LAS VEGAS -- Jabari L. Marshall, 36, of Las Vegas, was convicted of one count of conspiracy to commit mail fraud and wire fraud.
He is the tenth person charged in a Las Vegas mortgage fraud scheme that caused approximately $15 million in losses to the lenders and financial institution.
Marshall was convicted Thursday of conspiracy and fraud charges, announced Daniel G. Bogden, United States Attorney for the District of Nevada. He is scheduled to be sentenced on Jan. 9, 2014 and faces up to 20 years in prison and a $250,000 fine.
Nine co-defendants pleaded guilty before trial. Eight of those are awaiting sentencing and one has been sentenced.
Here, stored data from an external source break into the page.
Mo 10.238 3.534 3.044
Mo 3.974 3.543 3.065
Mo 7.093 3.537 3.091
Mo 2.373 5.673 3.686
Mo 5.528 5.664 3.736
Mo 8.679 5.663 3.721
Mo 11.828 5.677 3.66
Mo 0.792 0.705 4.396
Mo 3.942 0.708 4.439
Mo 10.256 0.702 4.427
Mo 7.1 0.704 4.463
Mo 2.367 2.848 5.123
Mo 11.819 2.846 5.108
Mo 5.522 2.848 5.184
Mo 8.672 2.844 5.176
Mo 10.243 4.948 5.825
Mo 0.789 4.953 5.801
Mo 3.945 4.961 5.833
Mo 7.098 4.959 5.865
Mo 2.362 0.023 6.51
Mo 11.813 0.018 6.506
Mo 5.523 0.015 6.574
Mo 8.675 0.012 6.564
Mo 0.782 2.128 7.219
Mo 3.936 2.132 7.248
Mo 7.096 2.122 7.276
Mo 10.241 2.122 7.251
Mo 2.36 4.246 7.895
Mo 11.813 4.234 7.901
Mo 5.52 4.232 7.959
Mo 8.67 4.231 7.968
Mo 0.777 6.382 8.613
Mo 3.947 6.387 8.657
Mo 7.084 6.365 8.716
Mo 10.227 6.369 8.656
Mo 2.346 1.442 9.334
Mo 5.516 1.406 9.399
Mo 8.669 1.391 9.407
Mo 11.81 1.417 9.353
Mo 10.258 3.529 10.036
Mo 0.78 3.558 9.993
Mo 3.905 3.566 10.012
Mo 7.09 3.525 10.061
Mo 2.343 5.712 10.603
Mo 11.825 5.688 10.626
Mo 5.485 5.616 10.741
Mo 8.708 5.648 10.792
Mo 10.202 0.676 11.632
Mo 0.784 0.752 11.574
Mo 3.913 0.787 11.572
Mo 7.056 0.611 11.722
Mo 5.465 2.946 12.034
Mo 2.334 2.951 12.047
Mo 8.708 2.86 12.063
Mo 11.847 2.874 12.05
N 5.258 6.708 12.585
Mo 0.811 5.342 12.799
Mo 10.896 5.327 13.045
Mo 3.334 5.421 13.005
Mo 8.43 5.229 13.338
Mo 5.851 5.026 13.532
Mo 7.118 2.743 14.147
Mo 0.782 2.933 14.112
Mo 3.965 2.867 14.127
Mo 10.214 2.859 14.14
Mo 2.31 0.639 14.535
Mo 11.847 0.624 14.506
Mo 5.461 0.69 14.495
Mo 8.71 0.659 14.595
Mo 0.787 5.623 15.366
Mo 3.958 5.617 15.537
Mo 10.22 5.634 15.525
Mo 7.121 5.646 15.626
Mo 2.374 3.509 16.142
Mo 11.803 3.51 16.14
Mo 5.528 3.479 16.195
Mo 8.654 3.489 16.191
Mo 0.786 1.371 16.757
Mo 3.936 1.368 16.802
Mo 7.082 1.367 16.844
Mo 10.241 1.374 16.814
Mo 2.356 6.344 17.518
Mo 11.824 6.347 17.514
Mo 5.503 6.336 17.559
Mo 8.675 6.338 17.572
Mo 0.788 4.207 18.212
Mo 3.938 4.197 18.265
Mo 7.086 4.191 18.305
Mo 10.241 4.203 18.258
Mo 2.359 2.103 18.921
Mo 11.811 2.1 18.918
Mo 5.506 2.087 18.963
Mo 8.659 2.092 18.96
Mo 0.785 7.039 19.61
Mo 10.234 7.035 19.644
Mo 3.93 7.035 19.655
Mo 7.079 7.033 19.69
Mo 2.358 4.934 20.349
Mo 11.811 4.933 20.336
Mo 5.506 4.924 20.382
Mo 8.658 4.924 20.38
Mo 0.779 2.828 20.999
Mo 10.23 2.823 21.031
Mo 3.926 2.823 21.053
Mo 7.076 2.82 21.09
Mo 2.36 0.69 21.745
Mo 11.807 0.687 21.731
Mo 5.504 0.684 21.792
Mo 8.643 0.683 21.776
Mo 0.78 5.649 22.45
Mo 10.229 5.649 22.473
Mo 3.928 5.656 22.493
Mo 7.075 5.66 22.534
Mo 2.332 3.53 23.124
Mo 11.817 3.522 23.105
Mo 5.492 3.52 23.167
Mo 8.667 3.519 23.156
Mo 0.771 1.381 23.712
Mo 10.244 1.39 23.743
Mo 3.873 1.403 23.822
Mo 7.082 1.417 23.92

A periodic cell (145 Mo and 1 N atoms), relaxed in r2SCAN with the first 21 atoms held:
146
Lattice="12.6031 0 0 0 7.0453 0 0 0 26.1918" pbc="T T T"
Mo 9.452 1.679 0
Mo 4.401 1.765 0.131
Mo 6.965 1.769 0.29
Mo 2.405 4.184 1.033
Mo 5.536 4.225 1.046
Mo 8.645 4.182 1.039
Mo 11.814 4.15 1.012
Mo 0.781 6.439 1.406
Mo 10.29 6.401 1.434
Mo 7.126 6.347 1.508
Mo 3.927 6.376 1.476
Mo 11.779 6.347 24.684
Mo 2.375 6.376 24.716
Mo 5.52 6.439 24.786
Mo 8.614 6.401 24.758
Mo 0.765 4.225 25.146
Mo 3.897 4.184 25.158
Mo 7.091 4.15 25.18
Mo 10.26 4.182 25.152
Mo 11.94 1.769 25.902
Mo 1.901 1.765 26.061
Mo 11.827 1.402 2.284
Mo 2.432 1.386 2.374
Mo 5.539 1.363 2.488
Mo 8.672 1.372 2.457
Mo 0.82 3.499 3.037
Mo 3.984 3.506 3.074
Mo 7.104 3.497 3.095
Mo 10.251 3.498 3.051
Mo 2.392 5.628 3.716
Mo 8.697 5.619 3.737
Mo 11.849 5.633 3.683
Mo 5.543 5.617 3.756
Mo 0.816 0.646 4.419
Mo 10.282 0.643 4.439
Mo 3.96 0.649 4.46
Mo 7.122 0.646 4.474
Mo 11.849 2.776 5.131
Mo 2.394 2.779 5.157
Mo 5.546 2.784 5.205
Mo 8.7 2.78 5.186
Mo 0.821 4.877 5.839
Mo 3.97 4.883 5.868
Mo 7.125 4.885 5.881
Mo 10.277 4.877 5.85
Mo 11.854 6.978 6.549
Mo 2.395 6.977 6.57
Mo 5.548 6.981 6.601
Mo 8.707 6.978 6.588
Mo 0.824 2.023 7.255
Mo 3.972 2.028 7.283
Mo 7.126 2.028 7.292
Mo 10.28 2.023 7.269
Mo 11.86 4.125 7.932
Mo 2.405 4.131 7.952
Mo 5.559 4.136 7.988
Mo 8.712 4.135 7.977
Mo 0.836 6.266 8.69
Mo 3.992 6.263 8.712
Mo 7.139 6.267 8.732
Mo 10.284 6.261 8.699
Mo 2.408 1.285 9.415
Mo 5.558 1.292 9.447
Mo 8.709 1.288 9.441
Mo 11.853 1.289 9.404
Mo 0.83 3.4 10.013
Mo 3.981 3.416 10.043
Mo 10.287 3.411 10.029
Mo 7.138 3.417 10.052
Mo 2.444 5.539 10.75
Mo 11.884 5.538 10.699
Mo 5.614 5.569 10.815
Mo 8.768 5.562 10.811
Mo 3.961 0.571 11.713
Mo 10.24 0.59 11.712
Mo 0.799 0.526 11.75
Mo 7.103 0.577 11.751
Mo 2.359 2.834 12.052
Mo 5.526 2.839 12.065
Mo 8.683 2.846 12.067
Mo 11.833 2.846 12.057
Mo 11.675 5.333 13.205
Mo 2.323 5.301 13.263
Mo 5.377 5.291 13.291
Mo 8.509 5.302 13.285
N 0.719 6.624 13.609
Mo 3.896 2.933 14.101
Mo 7.047 2.935 14.098
Mo 10.203 2.965 14.094
Mo 0.752 3.054 14.096
Mo 11.813 0.818 14.544
Mo 2.301 0.813 14.554
Mo 5.479 0.778 14.575
Mo 8.653 0.785 14.573
Mo 3.877 5.749 15.411
Mo 7.028 5.748 15.409
Mo 10.181 5.759 15.379
Mo 0.733 5.686 15.506
Mo 2.33 3.605 16.136
Mo 5.468 3.615 16.131
Mo 8.614 3.624 16.125
Mo 11.76 3.615 16.127
Mo 0.747 1.485 16.772
Mo 3.908 1.473 16.794
Mo 7.049 1.48 16.788
Mo 10.189 1.483 16.783
Mo 2.334 6.434 17.496
Mo 5.479 6.428 17.496
Mo 8.628 6.433 17.49
Mo 11.768 6.438 17.489
Mo 0.749 4.291 18.229
Mo 3.906 4.3 18.226
Mo 7.051 4.299 18.228
Mo 10.195 4.307 18.209
Mo 2.334 2.178 18.915
Mo 5.481 2.176 18.925
Mo 8.618 2.179 18.916
Mo 11.771 2.18 18.906
Mo 0.753 0.067 19.604
Mo 3.915 0.064 19.638
Mo 7.05 0.065 19.639
Mo 10.189 0.067 19.62
Mo 2.335 5.002 20.334
Mo 8.625 4.998 20.342
Mo 11.777 5.003 20.323
Mo 5.484 4.995 20.351
Mo 0.755 2.885 20.995
Mo 3.909 2.885 21.029
Mo 7.053 2.884 21.049
Mo 10.2 2.889 21.003
Mo 2.343 0.741 21.739
Mo 11.782 0.739 21.723
Mo 5.487 0.739 21.768
Mo 8.623 0.738 21.752
Mo 0.762 5.692 22.445
Mo 3.916 5.699 22.483
Mo 7.057 5.706 22.506
Mo 10.205 5.694 22.463
Mo 2.322 3.569 23.112
Mo 5.483 3.563 23.143
Mo 8.652 3.563 23.131
Mo 11.802 3.562 23.094
Mo 0.76 1.413 23.702
Mo 10.231 1.424 23.73
Mo 3.864 1.432 23.81
Mo 7.071 1.444 23.907

A periodic cell (146 Mo and 1 N atoms), relaxed in r2SCAN with the first 21 atoms held:
147
Lattice="12.6031 0 0 0 7.0453 0 0 0 26.1918" pbc="T T T"
Mo 9.452 1.679 0
Mo 4.401 1.765 0.131
Mo 6.965 1.769 0.29
Mo 2.405 4.184 1.033
Mo 5.536 4.225 1.046
Mo 8.645 4.182 1.039
Mo 11.814 4.15 1.012
Mo 0.781 6.439 1.406
Mo 10.29 6.401 1.434
Mo 7.126 6.347 1.508
Mo 3.927 6.376 1.476
Mo 11.779 6.347 24.684
Mo 2.375 6.376 24.716
Mo 5.52 6.439 24.786
Mo 8.614 6.401 24.758
Mo 0.765 4.225 25.146
Mo 3.897 4.184 25.158
Mo 7.091 4.15 25.18
Mo 10.26 4.182 25.152
Mo 11.94 1.769 25.902
Mo 1.901 1.765 26.061
Mo 11.818 1.415 2.274
Mo 2.425 1.401 2.363
Mo 8.663 1.385 2.449
Mo 5.531 1.378 2.478
Mo 0.811 3.52 3.023
Mo 10.242 3.517 3.036
Mo 3.974 3.524 3.059
Mo 7.095 3.518 3.085
Mo 5.529 5.643 3.734
Mo 8.682 5.643 3.72
Mo 2.377 5.654 3.695
Mo 11.832 5.658 3.664
Mo 0.798 0.684 4.396
Mo 3.946 0.684 4.44
Mo 10.262 0.68 4.422
Mo 7.105 0.678 4.455
Mo 2.375 2.82 5.129
Mo 11.826 2.82 5.108
Mo 5.527 2.821 5.183
Mo 8.678 2.817 5.166
Mo 0.798 4.927 5.809
Mo 3.949 4.925 5.828
Mo 10.255 4.919 5.813
Mo 7.104 4.925 5.854
Mo 2.372 7.034 6.526
Mo 11.824 7.034 6.508
Mo 5.522 7.029 6.561
Mo 8.684 7.026 6.552
Mo 0.794 2.089 7.225
Mo 10.252 2.091 7.245
Mo 3.943 2.092 7.253
Mo 7.1 2.077 7.261
Mo 2.37 4.196 7.91
Mo 11.825 4.196 7.901
Mo 5.518 4.192 7.957
Mo 8.683 4.191 7.95
Mo 0.793 6.343 8.627
Mo 3.944 6.333 8.639
Mo 10.251 6.333 8.63
Mo 7.098 6.319 8.665
Mo 5.516 1.332 9.411
Mo 8.676 1.331 9.405
Mo 2.365 1.375 9.364
Mo 11.825 1.375 9.356
Mo 7.095 3.422 10.014
Mo 0.79 3.508 9.996
Mo 3.929 3.496 10.027
Mo 10.259 3.496 10.022
Mo 2.376 5.644 10.622
Mo 11.812 5.646 10.621
Mo 5.524 5.561 10.738
Mo 8.667 5.562 10.738
Mo 0.791 0.701 11.597
Mo 3.982 0.658 11.615
Mo 10.204 0.656 11.607
Mo 7.091 0.737 11.772
Mo 11.84 2.849 12.049
Mo 2.34 2.856 12.052
Mo 5.459 2.868 12.063
Mo 8.724 2.866 12.062
N 7.091 5.796 12.058
Mo 0.786 5.269 12.773
Mo 3.264 5.391 13.063
Mo 10.911 5.38 13.061
Mo 5.726 5.232 13.461
Mo 8.447 5.227 13.461
Mo 7.085 2.849 14.137
Mo 0.783 2.923 14.11
Mo 3.95 2.902 14.142
Mo 10.222 2.898 14.144
Mo 2.317 0.652 14.515
Mo 11.853 0.651 14.511
Mo 5.457 0.744 14.642
Mo 8.708 0.741 14.639
Mo 0.783 5.647 15.364
Mo 10.222 5.683 15.547
Mo 3.944 5.685 15.55
Mo 7.082 5.709 15.608
Mo 2.363 3.545 16.141
Mo 11.799 3.545 16.139
Mo 5.519 3.549 16.194
Mo 8.639 3.549 16.192
Mo 0.78 1.401 16.767
Mo 3.928 1.42 16.828
Mo 10.233 1.418 16.823
Mo 7.078 1.434 16.85
Mo 2.344 6.379 17.527
Mo 11.818 6.379 17.522
Mo 5.497 6.38 17.583
Mo 8.661 6.38 17.579
Mo 0.78 4.24 18.216
Mo 3.929 4.239 18.274
Mo 7.077 4.239 18.308
Mo 10.231 4.239 18.263
Mo 2.351 2.136 18.925
Mo 11.804 2.133 18.921
Mo 5.5 2.13 18.97
Mo 8.65 2.13 18.963
Mo 0.78 0.021 19.615
Mo 3.925 0.024 19.666
Mo 7.073 0.024 19.698
Mo 10.227 0.023 19.65
Mo 11.806 4.962 20.341
Mo 2.352 4.962 20.353
Mo 5.5 4.954 20.393
Mo 8.652 4.956 20.384
Mo 10.225 2.85 21.033
Mo 0.775 2.853 21
Mo 3.922 2.849 21.057
Mo 7.071 2.849 21.093
Mo 2.353 0.712 21.748
Mo 11.802 0.71 21.733
Mo 5.498 0.709 21.796
Mo 8.639 0.707 21.779
Mo 0.776 5.667 22.453
Mo 3.924 5.675 22.497
Mo 7.071 5.679 22.538
Mo 10.224 5.668 22.477
Mo 2.329 3.546 23.125
Mo 11.815 3.538 23.106
Mo 5.49 3.535 23.168
Mo 8.665 3.537 23.155
Mo 0.769 1.394 23.711
Mo 10.243 1.403 23.744
Mo 3.869 1.414 23.824
Mo 7.081 1.428 23.922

“The number of homes and dollar amount of the loans involved in this crime is staggering,” said U.S. Attorney Bogden. “All of the persons charged in this conspiracy have now been convicted and are facing significant prison sentences. As each of those convicted fraudsters can now attest, mortgage fraud is a very serious offense that will send you to prison.”
According to the indictment, the defendants were involved in a mortgage fraud scheme which involved the use of straw buyers and the submission of false information to financial institutions in order to obtain mortgage loans.
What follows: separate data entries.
Relaxed structures: InAlN2

Superlattices of InAlN2 and InGaN2 were built with (001) interfaces. Each has n planes of Al and then n of Ga, and n was varied. Each stands free: its atoms and lattice relaxed, so the two kinds of layer share one in-plane lattice. The two pure crystals are given unstrained, in the same structure.

In2AlGaN4 (I-4), 1 + 1 superlattice, relaxed in PBE (VASP):
{"group": "I-4", "cell": {"a": 4.783, "c": 9.374}, "sites": [["Al", "2a", 0, 0, 0], ["Ga", "2c", 0, 0.5, 0.25], ["In", "2b", 0, 0, 0.5], ["In", "2d", 0, 0.5, 0.75], ["N", "8g", 0.2076, 0.2439, 0.122]]}

In2AlGaN4 (P2221), 2 + 2 superlattice, relaxed in PBE (VASP):
{"group": "P222_1", "cell": {"a": 4.782, "b": 9.376, "c": 4.783}, "sites": [["Al", "2c", 0, 0.3776, 0.25], ["Ga", "2d", 0.5, 0.1275, 0.25], ["In", "2c", 0, 0.1277, 0.75], ["In", "2d", 0.5, 0.3776, 0.75], ["N", "2a", 0.2862, 0, 0.5], ["N", "2b", 0.2013, 0.5, 0.5], ["N", "4e", 0.2448, 0.2555, 0.0425]]}

In2AlGaN4 (I-4), 3 + 3 superlattice, relaxed in PBE (VASP):
{"group": "I-4", "cell": {"a": 4.784, "c": 28.103}, "sites": [["Al", "2a", 0, 0, 0], ["Al", "4f", 0, 0.5, 0.5817], ["Ga", "2c", 0, 0.5, 0.25], ["Ga", "4e", 0, 0, 0.3349], ["In", "2b", 0, 0, 0.5], ["In", "2d", 0, 0.5, 0.75], ["In", "4e", 0, 0, 0.1648], ["In", "4f", 0, 0.5, 0.0815], ["N", "8g", 0.2008, 0.7494, 0.9592], ["N", "8g", 0.2075, 0.7451, 0.6223], ["N", "8g", 0.2142, 0.7494, 0.2925]]}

Once the mortgage loans were approved, the defendants caused money from the loan transactions to be disbursed to their own use and benefit. The defendants typically rented the homes and re-sold them for a profit, using the same scheme.
They then defaulted on the loans, causing approximately $15 million in losses to the lenders.
Defendant Lloyd Gardley was considered to be the leader of the conspiracy. Lloyd Gardley, Candis Gardley, and Marshall recruited straw buyers, loan officers and others into the scheme. Marshall also provided false Social Security numbers and false documents for some of the loans.
The other defendants included two loan officers, two real estate agents, an escrow assistant, an accountant, and an individual who provided false verifications of rent.
The evidence showed that the defendants used this fraudulent scheme to purchase 30 homes in Las Vegas between 2005 and 2007. The total value of the mortgages was approximately $35 million. Some of the homes were “flipped” or sold twice within short periods of time.